We left Oude Wetering at 07.45 and made our way down towards Gouda. We passed many well manicured gardens, we noticed that many of the Dutch flags were accompanied by a thin orange banner; was this a special day? We were not sure. Perhaps it was some kind of independence day? We hoped not this area’s independence from Friseland, as we were flying a Friesland flag! Later we found out that it was the King’s 50th birthday, and that it was a bank holiday. We passed many greenhouses
and huge areas of plants being grown showed that it was a huge horticultural area. We also saw a rather large ‘Sarah’.

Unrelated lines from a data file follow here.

# Surrogate-model predictions for possibly hypothetical materials (not calculations)

[ML-r²SCAN] Mg2CrNi5B2(100) slab in P4/mbm: E_ads of CO (r2SCAN) = -2.14 eV
[ML-r2SCANh] Li7NbO6 in R3: high-frequency dielectric constant = 3.23
[ML-r2SCAN+rVV10] AgPS3 in R-3: enthalpy of formation = -0.19 eV/atom
[ML-r²SCAN] NbAsO4(001) slab in P-1: surface energy γ = 0.24 J m⁻²
[ML-r2SCAN and r2SCAN+rVV10] Sr3OS2 in P-3m1: high-frequency dielectric constant = 4.11
[ML-r²SCAN] Ir/ZnO(0001) Schottky contact: interfacial energy = 2.38 J m⁻²
[ML-r2SCAN+rVV10] Ti-terminated Ti3SiC2(0001) (312 MAX type)/Rh(111) interface (remark: this method failed a lab check): work of separation = 6.13 J m⁻²
[ML-r2SCAN+rVV10 with HSE06 band edges] monoclinic Te2O5(001)/cubic CeO2(111): valence band discontinuity ΔEv (positive if higher in Te2O5) = -0.32 eV
[ML-r2SCAN+rVV10] La2YCBi in P4/mmm: bulk elastic modulus = 72 GPa
[ML-r2SCAN+rVV10] Cs2ScSe3 in Cmcm: Drude plasma energy ħΩ_p = 1.88 eV
[ML-r2SCAN with HSE06 band edges] ReB2/β-Ga2O3(010) Schottky contact (remark: this method failed a lab check): n-type Schottky barrier = 0.21 eV
[ML-r²SCAN] V2MnRu3 in Pbam: Drude plasma energy ħΩ_p = 3.39 eV
[ML-r²SCAN] Mg3In6Ga3Cu2Rh4 in P4mm: shear elastic modulus = 38.3 GPa
[ML-r2SCAN+rVV10 with HSE06 band edges] tetragonal Mg2NF(101)/cubic Na2Se(111): valence band discontinuity ΔEv (positive if higher in Mg2NF) = 0.48 eV
[ML-r2SCAN0] CsNa2Cd2F7 in P321: predicted band gap = 6.95 eV
[ML-r2SCAN+rVV10] magnesium phosphide(11-20) slab in R-3: surface energy γ = 0.91 J m⁻²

Soon after this the water became wider and tidal. Ships became larger, one particular craft caught our eye it had no means of propulsion, a huge hull, slit style windows topside, and a giraffe at either end! We can only assume that the locals are expecting a lot of rain.
A little while after this, we decided to stop as we were fighting the tide. The Captain decided that it would be better to sit it out for a while. We had lunch while is peaked. We resumed our journey an hour later and travelled through Hollands Diep to Willemstad. The water was quite choppy in places that sent spray whooshing over the bow and wetting our foredeck.

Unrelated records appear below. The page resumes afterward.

{"compound": "Pt2ZnCo", "space_group": "Imm2", "method": "ML-r2SCAN", "elastic constant C12 [GPa]": 147}
{"compound": "MoPt6Ga", "space_group": "P4/mmm", "method": "ML-r2SCAN", "elastic constant C12 [GPa]": 209}
{"compound": "LaY2Ir2", "space_group": "C2/c", "method": "ML-r2SCAN", "elastic constant C12 [GPa]": 64}
{"compound": "HfCoGe6Rh3", "space_group": "R-3m", "method": "ML-r2SCAN", "elastic constant C12 [GPa]": 114}
{"compound": "BaAgGa", "space_group": "C2/m", "method": "ML-r2SCAN", "elastic constant C12 [GPa]": 23}
{"compound": "MgAu2F8", "space_group": "P21/c", "method": "ML-r²SCAN+U", "elastic constant C12 [GPa]": 16}
{"compound": "gallium tantalate", "space_group": "I41md", "method": "ML-r2SCAN", "elastic constant C12 [GPa]": 33}
{"compound": "HfGeGa", "space_group": "Cm", "method": "ML-r2SCAN", "elastic constant C12 [GPa]": 72}
{"compound": "ordered Mg0.2Zn0.8Se", "space_group": "I-4", "method": "ML-r²SCAN+rVV10", "elastic constant C12 [GPa]": 48}
{"compound": "Ba2Ag2Rh", "space_group": "P63/mmc", "method": "ML-r2SCAN", "elastic constant C12 [GPa]": 37}
{"compound": "BaFe6As4O20", "space_group": "Pm", "method": "ML-r²SCAN+U", "elastic constant C12 [GPa]": 58}
{"compound": "MgAl4As4S", "space_group": "C2/c", "method": "ML-r2SCAN", "elastic constant C12 [GPa]": 38}
{"compound": "V4ZnAuB2", "space_group": "P-6m2", "method": "ML-r2SCAN", "elastic constant C12 [GPa]": 108}
{"compound": "ScInF4", "space_group": "C2/c", "method": "ML-r2SCAN", "elastic constant C12 [GPa]": 20}
{"compound": "SrMgSi3O8", "space_group": "I41/amd", "method": "ML-r2SCAN", "elastic constant C12 [GPa]": 80}
{"compound": "LuGaF4", "space_group": "C2/c", "method": "ML-r2SCAN", "elastic constant C12 [GPa]": 33}
{"compound": "MgAgGa", "space_group": "Pmma", "method": "ML-r2SCAN", "elastic constant C12 [GPa]": 52}
{"compound": "GdBO2Te", "space_group": "Cmc21", "method": "ML-r2SCAN", "elastic constant C12 [GPa]": 19}
{"compound": "weberite-type Ag2NiGaF7", "method": "ML-r²SCAN+U", "elastic constant C12 [GPa]": 71}
{"compound": "ZnMn2GeO6", "space_group": "R3", "method": "ML-r²SCAN+U", "elastic constant C12 [GPa]": 157}
{"compound": "Hf5Ga6", "space_group": "Cmmm", "method": "ML-r2SCAN", "elastic constant C12 [GPa]": 77}
{"compound": "Ca10In5Sn11Pd3", "space_group": "P2/m", "method": "ML-r2SCAN", "elastic constant C12 [GPa]": 33}
{"compound": "Ca3InAl", "space_group": "Cmcm", "method": "ML-r2SCAN", "elastic constant C12 [GPa]": 23}
{"compound": "Tb3NiGe2", "space_group": "Pnma", "method": "ML-r2SCAN", "elastic constant C12 [GPa]": 55}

We reached the lock at Willemstad, but it was unclear which channel of the lock we had to enter. One of the locks was already open, so we manoeuvred the boat towards it. A voice speaking Dutch boomed over the loud speaker for us to wait as there was a commercial boat coming out first. We quickly moved out of the way from them to pass us, but they were not very helpful about slowing down and allowing us to get out of the way, which resulted in a ‘coming together’. But nobody died so we carried on regardless! After exiting the lock, we realised that fatigue was setting in, and we had to stop soon. We managed to find a small town called Ooltgensplaat just the other side of the lock down a narrow channel, so we moored there for the night.